Abstract
Effective component relabeling in Bayesian analyses of mixture models is critical to the routine use of mixtures in classification with analysis based on Markov chain Monte Carlo methods. The classification-based relabeling approach here is computationally attractive and statistically effective, and scales well with sample size and number of mixture components concordant with enabling routine analyses of increasingly large data sets. Building on the best of existing methods, practical relabeling aims to match data:component classification indicators in MCMC iterates with those of a defined reference mixture distribution. The method performs as well as or better than existing methods in small dimensional problems, while being practically superior in problems with larger data sets as the approach is scalable. We describe examples and computational benchmarks, and provide supporting code with efficient computational implementation of the algorithm that will be of use to others in practical applications of mixture models.

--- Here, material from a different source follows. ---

DFT results

r²SCAN+U gives Rb$_2$CoPtF$_6$ [P4/mmm, #123] an energy of formation of -2.24 eV/atom.
HSE06 gives RbTlF$_4$ [P$\bar{3}$m1, #164] an energy of formation of -2.21 eV/atom.
r²SCAN+rVV10 gives NaFe$_4$S$_4$ [Cmmm, #65] an energy of formation of -0.61 eV/atom.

Keywords: Bayesian computation, GPU computing, Hungarian algorithm, Large data sets, Markov chain Monte Carlo, Mixture configuration indicators
1 Introduction
Component label switching has long been known to be a practically challenging problem in Bayesian analyses of mixture models using MCMC posterior simulation methods (e.g. Lavine and West, 1992; West, 1997; Stephens, 2000; Jasra et al., 2005; Yao and Lindsay, 2009). The problem arises due to the inherent lack of practical model identification under priors that treat the parameters of components exchangeably. In a mixture model with k components, these priors and hence the resulting posteriors for the set of parameters of the mixture components are symmetric with respect to permutations of the mixture component labels 1,…, k (e.g. West, 1997). As a result, model fitting using nowadays standard MCMC methods suffer from label switching as the posterior simulation algorithm explores the k! symmetric regions; the resulting posterior simulation outputs lose interpretation without some relabeling intervention to enforce practical identification.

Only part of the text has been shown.